Unlike many cities in the sub-continent, Gangtok remained as an unknown hamlet. According to the epigraphists, not much is known about the early history of Gangtok. The region has never been subservient to any monarchial rule due to which the region remained unnoticed for several decades. The city became popular only in the year 1840 with the construction of a Buddhist monastery. With the establishment of 'Enchey Monastery' in Gangtok, the place became an important Buddhist learning centre, which followed the order of Vajrayana Buddhism in the region. On the economic front, the city still remained underdeveloped and did not see much progress. It was only after the British Indian-Tibet war that the place was noticed as a potential flourishing trade route in the region. After the war, the mountain passes were opened up for trading activity with the neighboring regions. The state of Sikkim remained autonomous for a short while. Read on to know more about the history of Gangtok in the following sections.
Although the city's early history remains unknown and vague, the place earned its name as a popular Buddhist learning centre in India. The oldest citation of Gangtok can be traced back to the year 1716 with the construction of a small monastery. During that period, the province served as a rural community of Buddhist monks. After the establishment of the Enchey Monastery in 1840, the place became an important religious centre. Legend states that a sage by the name Padmasambhava, who spread the teachings of Vajrayana Buddhism in Bhutan and Tibet, suppressed the powers of protecting deities like Khangchendzonga, Yabdean and Mahakala, present in the monastery.

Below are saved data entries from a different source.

First-principles data

crystal & space group & system & theory & remark & result & observed \\
\hline
YAlN2 & P3m1 & +1% biaxial strain in the (0001) plane & DFT-PBEsol & - & arithmetic mean of the Voigt and Reuss shear moduli 43.68 GPa; Hill-averaged Young's modulus 118.2 GPa; second-order elastic constant C$_{11}$ 194.2 GPa; second-order elastic constant C$_{12}$ 91.86 GPa; second-order elastic constant C$_{13}$ 111.9 GPa & - \\
RuIr & P4/mmm & - & PET-OMAD-S (machine-learned potential) & - & arithmetic mean of the Voigt and Reuss shear moduli 255.1 GPa; Hill-averaged Young's modulus 613.8 GPa; second-order elastic constant C$_{11}$ 706.2 GPa; second-order elastic constant C$_{12}$ 131.7 GPa; second-order elastic constant C$_{13}$ 200.2 GPa; second-order elastic constant C$_{33}$ 625.4 GPa & - \\
MgCd3Te4 & Cm & - & DFT-PBEsol & - & arithmetic mean of the Voigt and Reuss shear moduli 12.80 GPa; Hill-averaged Young's modulus 34.70 GPa; highest zone-center phonon frequency of the computed cell 252.0 1/cm; mixing enthalpy with respect to P63mc CdTe and P63mc MgTe 1.977 meV atom⁻¹; Poisson's ratio (Voigt–Reuss–Hill average) 0.355; polycrystalline longitudinal sound velocity 3.273 km/s & - \\
NbVB & P3m1 & - & PET-OMAD-S (machine-learned potential) & doubtful: the cell is unstable against strain in DFT & arithmetic mean of the Voigt and Reuss shear moduli 76.02 GPa; Hill-averaged Young's modulus 199.2 GPa; second-order elastic constant C$_{11}$ 322.3 GPa; second-order elastic constant C$_{12}$ 103.6 GPa; second-order elastic constant C$_{13}$ 100.7 GPa; second-order elastic constant C$_{33}$ 318.8 GPa & - \\
ferroelectric lithium niobate & R3c & at 4 GPa & PET-OMAD-S (machine-learned potential) & - & arithmetic mean of the Voigt and Reuss shear moduli 71.91 GPa; Hill-averaged Young's modulus 181.8 GPa; second-order elastic constant C$_{11}$ 222.3 GPa; second-order elastic constant C$_{12}$ 65.90 GPa; second-order elastic constant C$_{13}$ 86.73 GPa; second-order elastic constant C$_{33}$ 235.5 GPa & LiNbO3 (R3c) at ambient pressure: shear modulus 68 GPa, Young's modulus 170 GPa, C12 55 GPa (single crystal, 298 K), C13 75.2 GPa (single crystal, constant electric field), C33 245 GPa (single crystal); LiNbO3 (trigonal, R3c) at ambient pressure: C11 201.6 GPa (single crystal, 293 K, ultrasonic) \\
CuAu-ordered GaAlAs$_2$ & P-4m2 & - & DFT-PBEsol & - & arithmetic mean of the Voigt and Reuss shear moduli 41.21 GPa; Hill-averaged Young's modulus 103.5 GPa; Poisson's ratio (Voigt–Reuss–Hill average) 0.256; empirically estimated Vickers hardness 6.222 GPa; polycrystalline longitudinal sound velocity 5.285 km/s & - \\
Hf$_2$VCN$_2$ & P3m1 & - & PET-MAD-S 1.6 (machine-learned potential) & - & arithmetic mean of the Voigt and Reuss shear moduli 152.3 GPa; Hill-averaged Young's modulus 373.5 GPa; second-order elastic constant C$_{11}$ 434.5 GPa; second-order elastic constant C$_{12}$ 142.6 GPa; second-order elastic constant C$_{13}$ 130.5 GPa; second-order elastic constant C$_{33}$ 377.3 GPa & - \\
magnesium arsenide & C2/m & - & DFT-PBEsol & - & arithmetic mean of the Voigt and Reuss shear moduli 25.98 GPa; Hill-averaged Young's modulus 67.61 GPa; highest zone-center phonon frequency of the computed cell 344.1 1/cm; Poisson's ratio (Voigt–Reuss–Hill average) 0.301; polycrystalline longitudinal sound velocity 5.095 km/s; transverse wave speed c$_T$ in a polycrystalline solid 2.717 km/s & - \\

r2SCAN, of the electrons alone gives Cu2ZnBr4 (space group P-42m) a refractive index of 2.057 and a double refraction of 0.009. r2SCAN, of the electrons alone, at long wavelengths predicts that Sc2UO6 (space group P-31m) has a refractive index of 2.307 and a double refraction of 0.004. PBEsol, of the electrons alone, at long wavelengths predicts that Na3SbS4 (space group I-43m) has a refractive index of 2.255 and a double refraction of 0.000. r2SCAN, of the electrons alone, at long wavelengths gives TlLuS2 (space group R-3m) a refractive index of 2.593 and a double refraction of 0.134. r2SCAN, of the electrons alone predicts that VFeP (space group F-43m) has a refractive index of 4.888 and a double refraction of 0.000. r2SCAN, of the electrons alone predicts that K2PdAs2 (space group Cmcm) has a refractive index of 2.700. r2SCAN, of the electrons alone, at long wavelengths predicts that CuN3 (space group Cmcm) has a refractive index of 2.407 and a double refraction of 1.308. r2SCAN, of the electrons alone, at long wavelengths gives Ho2Ge2O7 (space group Fd-3m) a refractive index of 2.018 and a double refraction of 0.000. r2SCAN, of the electrons alone, at long wavelengths predicts that RhTaO4 (space group I4_1md) has a refractive index of 2.756 and a double refraction of 0.078. r2SCAN, of the electrons alone, at long wavelengths predicts that TaVO5 (space group Cc) has a refractive index of 2.183 and a double refraction of 0.165. r2SCAN, of the electrons alone, at long wavelengths predicts that AgPbMgF5 (space group Pm) has a refractive index of 1.715 and a double refraction of 0.092. r2SCAN, of the electrons alone, at long wavelengths predicts that La2MgTiO6 (space group P21/c) has a refractive index of 2.193 and a double refraction of 0.033.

Crystal & Space group & Case & Method & Remark & Result & measured \\
\hline
2H-gallium monophosphide & - & (10$\bar{1}$0) surface plane, 6.6 Å thick film & PBEsol+SOC & - & ionization potential (IP) 5.37 eV & GaP (F-43m): ionisation energy 6.05 eV \\
ordered AlAs$_{0.25}$P$_{0.75}$ & P$\bar{4}$3m & - & PBE & doubtful: it includes the strain energy of another functional's geometry & ΔH$_{mix}$ relative to AlAs (F$\bar{4}$3m) and AlP (F$\bar{4}$3m) 5.839 meV/atom & - \\
wurtzite GaN & P63mc & (10-10) surface, 8.3 Å film & LDA & doubtful: it includes the strain energy of another functional's geometry & γ$_{surf}$ 1.90 J/m² & - \\
PbSrTi2O6 & P4mm & Bi substituting for Sr, 1 in 4 & PBE & doubtful: the moment doesn't fit the electron count, so bands are partly filled on this k-mesh & M$_{tot}$ per cell 0.555 Bohr magnetons; largest local magnetic moment (spin contribution) 0.074 Bohr magnetons & - \\
CuPt-ordered GaP$_{0.5}$As$_{0.5}$ & - & - & LDA & - & a-axis lattice constant 3.886 angstrom; unit-cell edge length c 19.04 angstrom; density ρ 4.907 g/cm^3; mean NN distance 2.358 angstrom; shortest interatomic distance d$_{min}$ 2.335 angstrom & - \\
BiY$_{3}$O$_{4}$SeS & Amm2 & - & PBE & doubtful: it includes the strain energy of another functional's geometry & enthalpy of formation -2.53 eV/atom & - \\
ordered SrNiSi$_{0.5}$Ge$_{0.5}$ & Pmm2 & - & rev-vdW-DF2 & - & density of states within about 0.4 eV of the Fermi energy 0.813 states/eV per atom & - \\
beta-elemental tin & - & (100) surface plane, 5.9 Å thick film & PBE & - & γ$_{surf}$ 0.34 J/m² & Sn (I41/amd): mean surface energy 0.68 J/m² (polycrystal) \\
moly disulfide & - & two-dimensional (2D) nanosheet & PBEsol & - & a-axis lattice constant 3.140 angstrom; mean NN distance 2.391 angstrom; height difference Δz between the highest and lowest atoms 3.119 angstrom; mean bond length at the Mo site for 6-fold coordination 2.391 angstrom & - \\
FeAsCl & Pmn2$_{1}$ & neutral As vacancy defect, 24-atom supercell, elemental reference states & PBEsol & - & ΔE$_{f}$ 2.65 eV & - \\
In$_{3}$PSb$_{2}$ & P3m1 & - & SCAN & - & density of states within about 0.4 eV of the Fermi energy 0.063 states/eV per atom & - \\
YSiGeTaO$_{8}$ & I$\bar{4}$ & - & SevenNet-0 (machine-learned potential) & - & elastic tensor component C$_{44}$ 38.86 GPa; max. Γ phonon freq. (computed cell) 812.9 cm^-1; ΔH$_{mix}$ relative to YGe$_{2}$TaO$_{8}$ (I$\bar{4}$) and YSi$_{2}$TaO$_{8}$ (I$\bar{4}$) -2.146 meV/atom; Poisson's ratio (Voigt–Reuss–Hill average) 0.357; aggregate compressional wave velocity V$_{P}$ 6.323 km/s; polycrystalline transverse sound velocity 2.984 km/s & - \\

Calculated properties

| Crystal | Symmetry | Case | Functional | Remark | Total spin moment per cell [μ_B] | Largest single-site spin moment (m_max) [μ_B] |
|---|---|---|---|---|---|---|
| Al3PSb2 | I-4m2, tetragonal | selenium atom occupying a phosphorus lattice site, substitution level 1/5 | DFT (LDA) | doubtful | 0.000 | 0.000 |
| Li2ZrWO6 (lithium zirconium tungsten oxide) | R3, rhombohedral | neutral lithium-on-tungsten antisite defect, 40-atom host supercell | DFT-PBEsol | - | 4.999 | 0.607 |
| Cu2GaScO4 (copper gallium scandium oxide) | P-3m1, trigonal | neutral vacant gallium site, 32-atom host supercell | DFT-PBEsol | - | 3 | 0.224 |
| ordered Mg0.5Zn0.5O | P3m1, trigonal | lithium atom occupying a magnesium lattice site (site 1 of 3), substitution level 1/9 | DFT-PBEsol | doubtful | 0.336 | 0.032 |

Computed values

Compound & Space group & Functional & Result \\
\hline
La2Rh3AuGe4 & P-4m2 & r2SCAN meta-GGA & shear modulus 24.0 GPa; Young's modulus 67.7 GPa; Poisson ratio 0.41; density 9.29 g/cm³; hydrostatic bulk modulus 129 GPa; universal anisotropy index 11 \\
RbTiSe3 & P-1 & HSE06 hybrid DFT & theoretical least direct gap 1.48 eV; theoretical band gap with spin-orbit coupling 1.41 eV \\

Computed values

| formula | space group | theory | result |
|---|---|---|---|
| Rh2Ge3 | C2/m | r2SCAN | interband ε2 (3 eV) 15; interband ε2 (5 eV) 13 |
| C14 Mo₂Co₃Si | - | r2SCAN | interband ε2 (0.5 eV) 93; interband ε2 (0.75 eV) 56; interband ε2 (1 eV) 51; interband ε2 (1.25 eV) 46; interband ε2 (1.5 eV) 40; interband ε2 (2 eV) 35 |
| Zr₃Ni₂PdZn₃ | P-62m, #189 | r2SCAN | interband ε2 (3 eV) 17; interband ε2 (5 eV) 7.9 |
| Mg4Ag5In | P4/mmm | r2SCAN | interband ε2 (0.5 eV) 87; interband ε2 (0.75 eV) 26; interband ε2 (1 eV) 14; interband ε2 (1.25 eV) 13; interband ε2 (1.5 eV) 17; interband ε2 (2 eV) 21 |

We ran r2SCAN on Hf<sub>3</sub>Os<sub>2</sub>Au<sub>2</sub> (R3) and found that its E<sub>form</sub> is -0.5 eV/atom. When Ba<sub>2</sub>ScInSnO<sub>3</sub> (102) (P4/nmm) is calculated with r2SCAN, the workfunction is 2.2 eV. We ran HSE06+D3 on Cu<sub>2</sub>O (Pn-3m) and found that its E<sub>form</sub> is -0.4 eV/atom. Experiment gives Cu2O (Pn-3m) a formation enthalpy of -168.6 kJ/mol (cuprite, 298 K). We ran r2SCAN on chalcopyrite BeSiAs<sub>2</sub> (100) (I-42d) and found that its surface energy per unit area is 1.1 J m⁻². We ran r2SCAN on L12 MnNi<sub>3</sub> (Pm-3m) and found that its E<sub>form</sub> is -0.2 eV/atom. We ran r2SCAN+U+rVV10 on LiCrF6 (P-1) and found that its G-modulus is 13 GPa and its Young's modulus is 32 GPa. When ordered Zr<sub>0.2</sub>Ti<sub>0.8</sub>N (I4/m) is calculated with r2SCAN, the bulk modulus is 282 GPa. When Se<sub>7</sub>S<sub>2</sub> (C2) is calculated with r2SCAN+rVV10, the V/N is 26 Å³ per atom. We ran r2SCAN+rVV10 on Cu<sub>3</sub>Sn<sub>2</sub>Si<sub>3</sub>P<sub>6</sub> (I-43m) and found that its total magnetic moment per atom is 0.0 μB/atom. When Mn<sub>2</sub>Ga<sub>5</sub> (310) (P4/mbm) is calculated with r2SCAN, the surface energy per unit area is 1.0 J m⁻². When BaZnAl<sub>4</sub>Si<sub>2</sub> (R-3m) is calculated with r2SCAN, the E<sub>form</sub> is -0.2 eV/atom. We ran HSE06 on BiAs<sub>3</sub>O<sub>6</sub> (P2<sub>1</sub>) and found that its V/N is 18 Å³ per atom. When Mo<sub>2</sub>COS (Cmcm) is calculated with r2SCAN, the theoretical density is 6.09 g/cc, the ΔE vs. competing phases is 628 meV per atom, the crystal binding energy relative to isolated atoms is 5.28 eV/atom and the DOS at the Fermi level is 0.66 per eV per atom. We ran r2SCAN on KCa<sub>2</sub>Ta<sub>3</sub>O<sub>10</sub> (P-1) and found that its theoretical density is 6.16 g/cc, its ΔE vs. competing phases is 17 meV per atom and its crystal binding energy relative to isolated atoms is 6.77 eV/atom. When Li<sub>2</sub>Pb<sub>3</sub>Cl<sub>8</sub> (C2/m) (spin-unpolarized) is calculated with HSEsol, the calculated band-gap energy is 4.2 eV. We ran r2SCAN on YPd<sub>4</sub>Cu<sub>6</sub>Au<sub>2</sub> (011) (Immm) and found that its surface energy per unit area is 1.5 J m⁻².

[DFT (r2SCAN)] Ag impurity at the fcc-Cu Σ13(320)[001] STGB, substituting on the most compressed Cu site, one solute atom per 0.69 nm² (remark: this method missed its lab check): segregation energy relative to a substitutional site in bulk Cu (negative = favorable segregation) = 0.11 eV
Simulation summary

With DFT-HSE06, we obtain for vacancy-assisted diffusion of substitutional gallium on zinc sites in ZnO (wurtzite, singly negative) (remark: this method missed its lab check) a migration barrier (within the (0 0 1) plane) of 1.55 eV.

With r2SCAN on a learned potential's paths, we obtain for nitrogen vacancy hopping in eta-Ta<sub>2</sub>N<sub>3</sub> (path: the easiest) a migration barrier of 1.74 eV.

Calculations on Mn migration by the vacancy mechanism in Mn2CoGe (Imm2) (path: the easiest) with r2SCAN on a learned potential's paths yield a migration barrier of 0.79 eV.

The state of Sikkim allied with the British in order to fight off invaders from Nepal. This involved the intervention of English officials in the region. It was in the 19th century that the British understood its military and trading prospective in the region. By the early 1900s, colonial India wanted to establish its bilateral relationship with Tibet. During 1903 and 1904, Tibet was invaded by the British on the pretext of preventing the Russian Empire from capturing the region. The British officials had set up a military garrison in one of the districts of Tibet. Gangtok during this time became a regular halting point among merchants travelling between Tibet and Colonial India. During this period, Gangtok was a flourishing town. Apart from the growth in trade, the town's infrastructure and communication sectors also grew. By the end of the nineteenth century, the city saw constructions of roads and buildings and the installation of a telegraph centre. Thutob Namgyal, who was the reigning 'chogyal' (emperor) during that period, shifted his capital in the year 1894, to Gangtok. This, in turn, raised the significance of Gangtok. The king of Sikkim then ordered the construction of a palace and other state buildings in Gangtok.
After India's independence in 1947, the state of Sikkim including the territory of Gangtok was considered to be a 'geo-political entity' commonly known as a 'nation state'. Pandit Jawaharlal Nehru signed a treaty with the royal chogyal monarchs in the region stating that the place would remain suzerain to India if Sikkim was allowed to maintain its independency. The 'Nathula' and 'Jelepla' passes located near Gangtok were responsible for the growth of the silk trade in the region. The path leading to these two passes was called as the ’silk route' and connected to several countries in Europe, North Africa and West Asia. In 1962, when the Sino-Indian war took place, the trading mountain passes where closed until 2006, due to the rising hostility present in the area. By 1975, the monarchy of Sikkim was withdrawn and Sikkim became an Indian state with Gangtok as its capital.